The area of the curve between the intersection points on the 10°C threshold line and the top of the curve can be seen as a measure of warmth and named the ‘heat-sum’ and expressed in ‘degree-days’. In this study each degree Celsius of temperature above the threshold temperature of 10°C. This area can be calculated after the method described in Bink & Bik (2009).
In figure 14-1 the curve represents a climate with an average July-temperature of 18°C (the top of the curve) and the average yearly temperature of 6°C (the horizontal dotted line). The amplitude is 12 (18 minus 6) and this indicates that it represents a continental climate. The calculated heat-sum is 728°d and the climate window 143 days. In this type of climate the growing season is little more than 20 weeks.

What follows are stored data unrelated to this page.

Compound	System	Method	Remark	Result
isolated neutral Sc–Co atom pair	lowest electronic state found, head-on collision, vs. center-of-mass energy	scalar-relativistic LDA	not checked against measurements	internuclear separation at closest approach for E = 1 eV 1.333 Å; internuclear separation at closest approach for E = 3 eV 1.298 Å; internuclear separation at closest approach for E = 10 eV 1.212 Å; internuclear separation at closest approach for E = 30 eV 1.077 Å; internuclear separation at closest approach for E = 100 eV 0.876 Å; internuclear separation at closest approach for E = 300 eV 0.688 Å
an isolated pair of neutral Xe and W atoms	lowest electronic state found, head-on collision, by centre-of-mass energy	scalar-relativistic PBE0	not checked against measurements	internuclear separation at closest approach for E = 300 eV 1.016 Å; internuclear separation at closest approach for E = 1000 eV 0.756 Å; internuclear separation at closest approach for E = 3000 eV 0.556 Å
an isolated pair of neutral Te and Hf atoms	lowest electronic state found, head-on collision, by centre-of-mass energy	scalar-relativistic r2SCAN	not checked against measurements; lacks spin-orbit coupling, which matters here	internuclear separation at closest approach for E = 1 eV 1.976 Å; internuclear separation at closest approach for E = 3 eV 1.914 Å; internuclear separation at closest approach for E = 10 eV 1.768 Å; internuclear separation at closest approach for E = 30 eV 1.550 Å; internuclear separation at closest approach for E = 100 eV 1.254 Å
isolated neutral Ga–Te atom pair	lowest electronic state found, head-on collision, vs. center-of-mass energy	scalar-relativistic LDA	not checked against measurements	internuclear separation at closest approach for E = 1000 eV 0.647 Å; internuclear separation at closest approach for E = 3000 eV 0.4619 Å
an isolated pair of neutral Fe and Rb atoms	lowest electronic state found, head-on collision, by centre-of-mass energy	scalar-relativistic Hartree-Fock	not checked against measurements	internuclear separation at closest approach for E = 3 eV 2.299 Å; internuclear separation at closest approach for E = 10 eV 1.717 Å; internuclear separation at closest approach for E = 30 eV 1.360 Å; internuclear separation at closest approach for E = 100 eV 1.041 Å; internuclear separation at closest approach for E = 300 eV 0.807 Å; internuclear separation at closest approach for E = 1000 eV 0.579 Å
isolated neutral Ar–Y atom pair	lowest electronic state found, head-on collision, vs. center-of-mass energy	scalar-relativistic ωB97M-V	not checked against measurements	internuclear separation at closest approach for E = 1 eV 2.396 Å; internuclear separation at closest approach for E = 3 eV 2.078 Å; internuclear separation at closest approach for E = 10 eV 1.737 Å; internuclear separation at closest approach for E = 30 eV 1.422 Å; internuclear separation at closest approach for E = 100 eV 1.084 Å; internuclear separation at closest approach for E = 300 eV 0.810 Å
an isolated pair of neutral Si and Cl atoms	lowest electronic state found, head-on collision, by centre-of-mass energy	scalar-relativistic ωB97M-V	not checked against measurements	internuclear separation at closest approach for E = 1 eV 1.543 Å; internuclear separation at closest approach for E = 3 eV 1.488 Å; internuclear separation at closest approach for E = 10 eV 1.363 Å; internuclear separation at closest approach for E = 30 eV 1.180 Å; internuclear separation at closest approach for E = 100 eV 0.904 Å; internuclear separation at closest approach for E = 300 eV 0.636 Å
isolated neutral Ge–As atom pair	lowest electronic state found, head-on collision, vs. center-of-mass energy	scalar-relativistic Hartree-Fock	not checked against measurements	internuclear separation at closest approach for E = 1000 eV 0.589 Å; internuclear separation at closest approach for E = 3000 eV 0.4097 Å
an isolated pair of neutral H and Cl atoms	lowest electronic state found, head-on collision, by centre-of-mass energy	scalar-relativistic CCSD(T)	not checked against measurements	internuclear separation at closest approach for E = 1000 eV 0.1215 Å; internuclear separation at closest approach for E = 3000 eV 0.0567 Å
isolated neutral Sc–Ir atom pair	lowest electronic state found, head-on collision, vs. center-of-mass energy	scalar-relativistic ωB97M-V	not checked against measurements; lacks spin-orbit coupling, which matters here	internuclear separation at closest approach for E = 1 eV 1.597 Å; internuclear separation at closest approach for E = 3 eV 1.547 Å; internuclear separation at closest approach for E = 10 eV 1.436 Å; internuclear separation at closest approach for E = 30 eV 1.277 Å; internuclear separation at closest approach for E = 100 eV 1.057 Å
isolated neutral Sc–Pt atom pair	lowest electronic state found, head-on collision, vs. center-of-mass energy	scalar-relativistic ωB97M-V	not checked against measurements; lacks spin-orbit coupling, which matters here	internuclear separation at closest approach for E = 1 eV 1.673 Å; internuclear separation at closest approach for E = 3 eV 1.615 Å; internuclear separation at closest approach for E = 10 eV 1.485 Å; internuclear separation at closest approach for E = 30 eV 1.307 Å; internuclear separation at closest approach for E = 100 eV 1.072 Å
isolated neutral N–Na atom pair	lowest electronic state found, head-on collision, vs. center-of-mass energy	scalar-relativistic CCSD(T)	not checked against measurements	internuclear separation at closest approach for E = 1000 eV 0.2772 Å; internuclear separation at closest approach for E = 3000 eV 0.1524 Å
isolated neutral K–Rh atom pair	lowest electronic state found, head-on collision, vs. center-of-mass energy	scalar-relativistic r2SCAN	not checked against measurements	internuclear separation at closest approach for E = 1000 eV 0.575 Å; internuclear separation at closest approach for E = 3000 eV 0.3928 Å
an isolated pair of neutral Mg and Se atoms	lowest electronic state found, head-on collision, by centre-of-mass energy	scalar-relativistic Hartree-Fock	not checked against measurements	internuclear separation at closest approach for E = 1 eV 1.918 Å; internuclear separation at closest approach for E = 3 eV 1.758 Å; internuclear separation at closest approach for E = 10 eV 1.518 Å; internuclear separation at closest approach for E = 30 eV 1.228 Å; internuclear separation at closest approach for E = 100 eV 0.915 Å; internuclear separation at closest approach for E = 300 eV 0.691 Å
isolated neutral Ni–Mo atom pair	lowest electronic state found, head-on collision, vs. center-of-mass energy	scalar-relativistic MP2	not checked against measurements	internuclear separation at closest approach for E = 1000 eV 0.602 Å; internuclear separation at closest approach for E = 3000 eV 0.4243 Å
an isolated pair of neutral F and Hg atoms	lowest electronic state found, head-on collision, by centre-of-mass energy	scalar-relativistic MP2	not checked against measurements	internuclear separation at closest approach for E = 1000 eV 0.516 Å; internuclear separation at closest approach for E = 3000 eV 0.3503 Å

{"formula": "Al2Zn3Se6", "sg": "R3", "case": "tin substitutional on aluminum (Sn_Al) (site 1 of 2), 1 in 8", "xc": "HSE06", "calculated E_LUMO − E_HOMO [eV]": 0.677, "net spin magnetisation per cell [μB]": 1, "maximum local spin moment [μB]": 0.174}
{"formula": "CaLaCo4", "sg": "F-43m", "case": "neutral Ca vacancy, 24-atom cell", "xc": "HSE06", "remark": "doubtful: the run may have ended in a false, metastable or unconverged electronic or spin state", "N(E) within ~0.4 eV of EF [states/eV per atom]": 0.365, "spin polarisation in the vicinity of the Fermi level [%]": -11.75, "net spin magnetisation per cell [μB]": 22.74, "maximum local spin moment [μB]": 2.121}
{"formula": "Ta3CrAl2C2", "sg": "P3m1", "case": "neutral Ta vacancy (site 2 of 3), 32-atom cell", "xc": "HSE06", "N(E) within ~0.4 eV of EF [states/eV per atom]": 0.282}
{"formula": "SnZrS3Se", "sg": "P3m1", "case": "tantalum substitutional on zirconium (Ta_Zr) (site 2 of 2), 1 in 6", "xc": "r²SCAN+D3(BJ)", "lattice constant a [Å]": 3.667, "lattice constant c [Å]": 24.04, "⟨dNN⟩ (dopant site, 6-fold coordination) [Å]": 2.542, "relative change in volume per atom [%]": -1.414}
{"formula": "Pd6FeY", "sg": "P4/mmm", "case": "neutral iron monovacancy (V_Fe), 32-atom cell", "xc": "r²SCAN+rVV10", "N(E) within ~0.4 eV of EF [states/eV per atom]": 0.713, "spin polarisation in the vicinity of the Fermi level [%]": -20.11, "net spin magnetisation per cell [μB]": 13.93, "maximum local spin moment [μB]": 3.650}
{"formula": "BiSnSc4N2", "sg": "P-6m2", "case": "(11-20) face, 5.0 Å film", "xc": "PBEsol", "calculated energy band gap [eV]": 0.0}
{"formula": "Re2Mo2S5Te2Se", "sg": "Pm", "xc": "rVV10", "formation energy [eV per atom]": -0.5}
{"formula": "Ga3B5N4As4", "sg": "Cm", "case": "neutral N vacancy (site 1 of 4), 32-atom cell", "xc": "r2SCAN", "N(E) within ~0.4 eV of EF [states/eV per atom]": 0.092}
{"formula": "MoSnPtS6", "sg": "C2", "xc": "r²SCAN+rVV10", "mean atomic volume [Å3/atom]": 21}
{"formula": "Ca2TeF2", "sg": "I4/mmm", "xc": "HSE06", "calculated largest energy gap near the Fermi level [eV]": 2.245, "calculated E_LUMO − E_HOMO [eV]": 2.245}
{"formula": "Au2NiLa", "sg": "Cmcm", "case": "(001) face, 7.5 Å film", "xc": "r2SCAN", "E_vac − EF [eV]": 4.2}
{"formula": "Al3Au2Y", "sg": "P6/mmm", "case": "zinc substitutional on aluminum (Zn_Al), 1 in 18", "xc": "r2SCAN", "N(E) within ~0.4 eV of EF [states/eV per atom]": 0.257}
{"formula": "InScF4", "sg": "P-1", "case": "titanium substitutional on scandium (Ti_Sc), 1 in 6", "xc": "PBEsol", "remark": "doubtful: it relaxed to a cell whose proportions differ from the given one's by over 8%", "substitution energy [eV]": 2.6}
{"formula": "CaKRbH4", "sg": "I4mm", "case": "neutral hydrogen monovacancy (V_H) (site 3 of 3), 35-atom cell, from the pure elements", "xc": "AM05", "remark": "doubtful: it includes the strain energy of another functional's geometry", "energy of formation [eV]": 1.6}
{"formula": "Al2CuZr", "sg": "P4/mmm", "case": "gallium substitutional on aluminum (Ga_Al), 1 in 16", "xc": "r2SCAN", "N(E) within ~0.4 eV of EF [states/eV per atom]": 0.377}
{"formula": "Nb2HfN", "sg": "P4/nmm", "xc": "r2SCAN", "lattice constant a [Å]": 3.276, "lattice constant c [Å]": 11.24, "density [g cm⁻³]": 10.41, "nearest-neighbor distance averaged over all atoms [Å]": 2.329, "shortest interatomic distance [Å]": 2.171}
{"formula": "SnHfSc", "sg": "P4/nmm", "xc": "r²SCAN+SOC", "remark": "doubtful: it includes the strain energy of another functional's geometry", "formation energy [eV per atom]": -0.6}
{"formula": "GaZn2Co2", "sg": "P4/mbm", "xc": "PET-OMat-S (machine-learned potential)", "C44 [GPa]": 66.31, "Poisson's ratio (Voigt–Reuss–Hill average)": 0.311, "longitudinal sound speed in the polycrystalline material [km/s]": 5.053, "isotropic aggregate VS [km/s]": 2.649, "Debye temperature from elastic constants [K]": 370.8}
{"formula": "Te2As2Se", "case": "atomically thin sheet", "xc": "LDA", "E_vac − E_VBM [eV]": 5.2}
{"formula": "NiMn2O8", "sg": "P-3", "xc": "LDA+U+SOC", "remark": "doubtful", "hole effective mass (harmonic mean over directions) [m₀]": 1.995}
{"formula": "Al3PtNb2", "sg": "R-3m", "xc": "MACE-MPA-0 (machine-learned potential)", "bulk modulus B0 [GPa]": 153}
{"formula": "MoW3Nb", "sg": "Fmm2", "xc": "PBEsol", "bulk modulus B0 [GPa]": 285}
{"formula": "TlPd3H", "sg": "Pm-3m", "case": "neutral palladium monovacancy (V_Pd), 40-atom cell, from the pure elements", "xc": "vdW-DF-C09", "remark": "doubtful: it includes the strain energy of another functional's geometry", "energy of formation [eV]": 1.1}
{"formula": "Hf3TaRu4", "sg": "P4/mmm", "case": "Sc substituting for Hf (site 2 of 2), 1 in 12", "xc": "r2SCAN", "N(E) within ~0.4 eV of EF [states/eV per atom]": 0.497}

Figure 14-1. Scheme of a climate diagram

Gen_Fig14-1

Climate matrix
A climate matrix can be composed with July-temperature along the y-axis and the amplitude along the x-axis. The heat-sum and length of the climate window has been calculated and filled in for every combination. In appendix 5, 6 these matrices are recorded in detail and appendix 7 presents the rounded off figures.

Examples
Data from the Dutch meteorological institute K.N.M.I. at the Bilt over the period 1976-2006:

Yearly average 10.0°C
July average 17.7°C
amplitude 17.7 – 10.0 = 7.7
Calculated heat-sum 899 °d
Calculated climate window 184 days

In a climate diagram the point at which the average July temperature occurs is at day 197 and the climate window will begin at day 105 (15th of April) and will end at day 289 (15th of October).
In the case of another threshold temperature instead of 10°C being chosen, for example 7°C, a temperature that better represents the growing activity in a habitat of herbs and grasses, the climate window will be 232 days and starts on 22nd of March and ends on 9th of November.
In the same way the climate windows and heat-sums of the capitals of the Benelux can be calculated, see table 14-1 for results.

Table 14-1. Climate windows and heat-sums of the capitals in the Benelux.

Capital

July temperature

Amplitude

Climate window

Heat-sum

Amsterdam

17,8 °C

7,8

184 days

898 °d

Brussel

17,5 °C

7,8

180 days

861 °d

Luxembourg

18,1 °C

8,7

174 days

900 °d

The heat-sum of 900 °d occurs under different combinations of average July-temperature, amplitude and climate window. In Europe the heat-sum of 900 °d can be measured from Scilly Islands up to Siberia (see table 14-2).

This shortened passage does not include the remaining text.